Asymptotic predictions on the velocity gradient statistics in low-Reynolds-number random flows: onset of skewness, intermittency and alignments

Abstract

Stirring a fluid through a Gaussian forcing at a vanishingly small Reynolds number produces a Gaussian random field, while flows at higher Reynolds numbers exhibit non-Gaussianity, cascades, anomalous scaling and preferential alignments. Recent works (Yakhot & Donzis, Phys. Rev. Lett., vol. 119, 2017, 044501; Khurshid et al., Phys. Rev. E, vol. 107, 2023, 045102) investigated the onset of these turbulent hallmarks in low-Reynolds-number flows by focusing on the scaling of the velocity gradients and velocity increments. They showed that the onset of power-law scalings in the velocity gradient statistics occurs at low Reynolds numbers, with the scaling exponents being surprisingly similar to those in the inertial range of fully developed turbulence.
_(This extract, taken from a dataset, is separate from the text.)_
Relaxed structures from a DFT study of Ni on Si's site at the Si core of the basal 90° Shockley partial in SiC (P63mc)

They can include metastable forms and reference structures, such as a clean host or a free molecule. Learned potentials proposed many of the starting structures, and made any amorphous part.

In this work we address the onset of turbulent signatures in low-Reynolds-number flows from the viewpoint of the velocity gradient dynamics, giving insights into its rich statistical geometry. We combine a perturbation theory of the full Navier–Stokes equations with velocity gradient modelling. This procedure results in a stochastic model for the velocity gradient in which the model coefficients follow directly from the Navier–Stokes equations and statistical homogeneity constraints. The Fokker–Planck equation associated with our stochastic model admits an analytic solution that shows the onset of turbulent hallmarks at low Reynolds numbers: skewness, intermittency and preferential alignments arise in the velocity gradient statistics through a smooth transition as the Reynolds number increases. The model predictions are in excellent agreement with direct numerical simulations of low-Reynolds-number flows.